_Task statement_.
Nothing outside the range below should be printed. Output exactly the lines from the line with "[optPBE-vdW] Ir3Sn4 (R-3m): calculated" to the line with "[GW (G₀W₀@r2SCAN)] Sr3Sb2O8", both included.

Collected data
========
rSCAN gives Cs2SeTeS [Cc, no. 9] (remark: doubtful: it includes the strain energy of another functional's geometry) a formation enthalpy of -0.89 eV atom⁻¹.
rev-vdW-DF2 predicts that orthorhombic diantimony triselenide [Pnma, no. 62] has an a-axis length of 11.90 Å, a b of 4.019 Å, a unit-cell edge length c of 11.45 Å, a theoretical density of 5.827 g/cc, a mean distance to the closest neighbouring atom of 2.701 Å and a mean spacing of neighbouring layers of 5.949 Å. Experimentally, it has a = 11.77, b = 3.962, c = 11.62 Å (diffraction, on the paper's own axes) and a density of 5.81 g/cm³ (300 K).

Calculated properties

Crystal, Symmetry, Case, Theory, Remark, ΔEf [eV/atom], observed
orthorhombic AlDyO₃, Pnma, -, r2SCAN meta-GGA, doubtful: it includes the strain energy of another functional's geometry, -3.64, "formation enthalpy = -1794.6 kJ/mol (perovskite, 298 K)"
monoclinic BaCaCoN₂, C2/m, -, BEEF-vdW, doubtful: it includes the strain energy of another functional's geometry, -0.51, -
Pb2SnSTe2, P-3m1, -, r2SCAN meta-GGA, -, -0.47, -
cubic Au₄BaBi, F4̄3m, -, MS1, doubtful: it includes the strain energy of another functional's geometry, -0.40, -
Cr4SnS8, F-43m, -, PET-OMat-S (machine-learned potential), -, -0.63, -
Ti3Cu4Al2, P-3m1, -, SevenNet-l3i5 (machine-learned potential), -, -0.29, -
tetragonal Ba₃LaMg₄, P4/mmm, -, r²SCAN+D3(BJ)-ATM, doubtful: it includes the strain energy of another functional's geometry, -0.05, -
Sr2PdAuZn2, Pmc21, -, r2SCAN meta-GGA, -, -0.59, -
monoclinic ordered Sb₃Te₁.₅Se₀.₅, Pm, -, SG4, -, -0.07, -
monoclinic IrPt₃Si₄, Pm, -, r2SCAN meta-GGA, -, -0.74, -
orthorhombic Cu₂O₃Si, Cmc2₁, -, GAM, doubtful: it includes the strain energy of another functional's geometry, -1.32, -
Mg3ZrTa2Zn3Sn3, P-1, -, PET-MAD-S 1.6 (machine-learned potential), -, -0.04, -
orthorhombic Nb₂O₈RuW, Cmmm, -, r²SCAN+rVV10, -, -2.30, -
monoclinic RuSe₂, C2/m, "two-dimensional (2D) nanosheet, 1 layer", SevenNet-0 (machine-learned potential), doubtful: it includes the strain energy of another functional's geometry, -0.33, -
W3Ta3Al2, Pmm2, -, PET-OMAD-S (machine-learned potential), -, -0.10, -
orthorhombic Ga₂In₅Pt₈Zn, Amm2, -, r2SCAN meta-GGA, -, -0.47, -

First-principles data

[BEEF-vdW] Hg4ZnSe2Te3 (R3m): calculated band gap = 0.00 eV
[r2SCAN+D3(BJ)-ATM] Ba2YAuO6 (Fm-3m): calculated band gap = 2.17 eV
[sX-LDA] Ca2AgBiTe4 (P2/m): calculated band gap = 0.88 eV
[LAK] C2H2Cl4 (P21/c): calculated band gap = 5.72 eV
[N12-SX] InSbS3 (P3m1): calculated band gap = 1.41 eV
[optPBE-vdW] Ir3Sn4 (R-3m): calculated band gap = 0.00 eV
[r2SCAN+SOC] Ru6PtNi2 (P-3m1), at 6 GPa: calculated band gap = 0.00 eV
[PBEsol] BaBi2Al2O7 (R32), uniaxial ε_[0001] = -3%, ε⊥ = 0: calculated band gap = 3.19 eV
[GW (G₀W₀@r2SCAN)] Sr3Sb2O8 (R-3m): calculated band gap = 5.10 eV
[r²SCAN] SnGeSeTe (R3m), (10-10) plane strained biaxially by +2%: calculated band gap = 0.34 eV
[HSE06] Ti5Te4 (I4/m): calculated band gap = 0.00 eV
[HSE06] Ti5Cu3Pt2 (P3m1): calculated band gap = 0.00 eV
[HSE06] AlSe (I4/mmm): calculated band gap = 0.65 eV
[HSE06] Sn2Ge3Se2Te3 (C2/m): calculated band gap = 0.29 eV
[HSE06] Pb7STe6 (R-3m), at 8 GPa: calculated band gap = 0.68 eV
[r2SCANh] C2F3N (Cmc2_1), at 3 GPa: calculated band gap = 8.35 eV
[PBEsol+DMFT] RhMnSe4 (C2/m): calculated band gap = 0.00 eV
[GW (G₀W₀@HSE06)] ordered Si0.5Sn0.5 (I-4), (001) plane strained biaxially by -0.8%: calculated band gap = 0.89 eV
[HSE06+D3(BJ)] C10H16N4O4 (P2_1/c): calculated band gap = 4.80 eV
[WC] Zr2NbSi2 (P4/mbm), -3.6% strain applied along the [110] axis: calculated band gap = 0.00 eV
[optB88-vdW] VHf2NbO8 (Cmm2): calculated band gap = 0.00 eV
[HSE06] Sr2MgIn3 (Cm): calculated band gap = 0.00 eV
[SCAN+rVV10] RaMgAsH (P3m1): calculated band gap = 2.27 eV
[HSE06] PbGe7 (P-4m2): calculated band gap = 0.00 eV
========
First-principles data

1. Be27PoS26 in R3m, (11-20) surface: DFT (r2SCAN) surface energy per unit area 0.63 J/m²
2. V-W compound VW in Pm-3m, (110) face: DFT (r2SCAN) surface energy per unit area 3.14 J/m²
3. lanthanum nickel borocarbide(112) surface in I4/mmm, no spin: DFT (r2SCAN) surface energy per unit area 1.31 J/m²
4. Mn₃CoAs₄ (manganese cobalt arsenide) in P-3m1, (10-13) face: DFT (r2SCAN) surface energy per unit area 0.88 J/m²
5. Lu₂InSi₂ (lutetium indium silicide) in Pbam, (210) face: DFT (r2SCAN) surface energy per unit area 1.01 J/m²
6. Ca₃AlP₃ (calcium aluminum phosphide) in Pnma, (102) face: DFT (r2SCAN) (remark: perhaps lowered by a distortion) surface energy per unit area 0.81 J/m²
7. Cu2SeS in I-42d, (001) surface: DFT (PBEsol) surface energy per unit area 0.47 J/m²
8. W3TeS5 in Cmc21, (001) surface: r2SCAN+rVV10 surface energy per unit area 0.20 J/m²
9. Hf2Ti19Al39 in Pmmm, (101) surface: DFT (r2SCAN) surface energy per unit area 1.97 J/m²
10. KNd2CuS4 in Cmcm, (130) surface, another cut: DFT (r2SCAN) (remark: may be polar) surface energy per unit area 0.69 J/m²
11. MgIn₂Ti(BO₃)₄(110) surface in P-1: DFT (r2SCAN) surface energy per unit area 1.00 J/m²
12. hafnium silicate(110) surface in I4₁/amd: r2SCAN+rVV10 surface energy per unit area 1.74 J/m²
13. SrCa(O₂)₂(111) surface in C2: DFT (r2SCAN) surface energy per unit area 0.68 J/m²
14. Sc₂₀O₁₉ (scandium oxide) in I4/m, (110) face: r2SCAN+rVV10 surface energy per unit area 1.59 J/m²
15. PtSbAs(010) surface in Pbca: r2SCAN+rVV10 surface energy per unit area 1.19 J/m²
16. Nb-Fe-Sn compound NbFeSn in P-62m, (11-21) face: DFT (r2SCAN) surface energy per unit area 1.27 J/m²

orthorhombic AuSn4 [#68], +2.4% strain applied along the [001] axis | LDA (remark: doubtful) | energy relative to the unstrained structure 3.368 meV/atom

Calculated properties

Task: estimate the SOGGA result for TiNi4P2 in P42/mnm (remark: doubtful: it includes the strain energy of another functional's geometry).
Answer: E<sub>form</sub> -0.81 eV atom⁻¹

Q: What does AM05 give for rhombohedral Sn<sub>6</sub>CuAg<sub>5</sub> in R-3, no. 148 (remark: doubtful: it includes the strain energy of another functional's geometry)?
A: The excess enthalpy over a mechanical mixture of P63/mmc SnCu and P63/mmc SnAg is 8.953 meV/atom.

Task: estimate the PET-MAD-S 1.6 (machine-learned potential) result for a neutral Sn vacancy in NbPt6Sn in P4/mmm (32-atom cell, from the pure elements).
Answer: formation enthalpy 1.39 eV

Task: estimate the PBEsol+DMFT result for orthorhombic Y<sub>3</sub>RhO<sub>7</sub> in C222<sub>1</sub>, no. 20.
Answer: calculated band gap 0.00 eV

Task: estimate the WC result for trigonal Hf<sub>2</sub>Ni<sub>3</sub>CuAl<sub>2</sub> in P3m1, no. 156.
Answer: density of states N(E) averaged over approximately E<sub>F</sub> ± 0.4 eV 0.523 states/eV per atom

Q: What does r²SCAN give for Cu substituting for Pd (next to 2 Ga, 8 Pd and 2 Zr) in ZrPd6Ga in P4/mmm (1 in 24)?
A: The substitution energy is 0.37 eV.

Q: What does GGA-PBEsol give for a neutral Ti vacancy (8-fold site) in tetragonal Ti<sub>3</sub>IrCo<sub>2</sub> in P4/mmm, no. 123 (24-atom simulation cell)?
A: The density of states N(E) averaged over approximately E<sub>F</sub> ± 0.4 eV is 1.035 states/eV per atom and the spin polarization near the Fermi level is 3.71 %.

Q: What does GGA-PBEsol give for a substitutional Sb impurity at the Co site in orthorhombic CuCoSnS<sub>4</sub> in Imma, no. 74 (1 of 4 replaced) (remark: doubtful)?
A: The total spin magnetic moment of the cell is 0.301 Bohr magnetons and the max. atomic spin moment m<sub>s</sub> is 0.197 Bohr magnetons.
========
_Answer for this exercise_.
[optPBE-vdW] Ir3Sn4 (R-3m): calculated band gap = 0.00 eV
[r2SCAN+SOC] Ru6PtNi2 (P-3m1), at 6 GPa: calculated band gap = 0.00 eV
[PBEsol] BaBi2Al2O7 (R32), uniaxial ε_[0001] = -3%, ε⊥ = 0: calculated band gap = 3.19 eV
[GW (G₀W₀@r2SCAN)] Sr3Sb2O8 (R-3m): calculated band gap = 5.10 eV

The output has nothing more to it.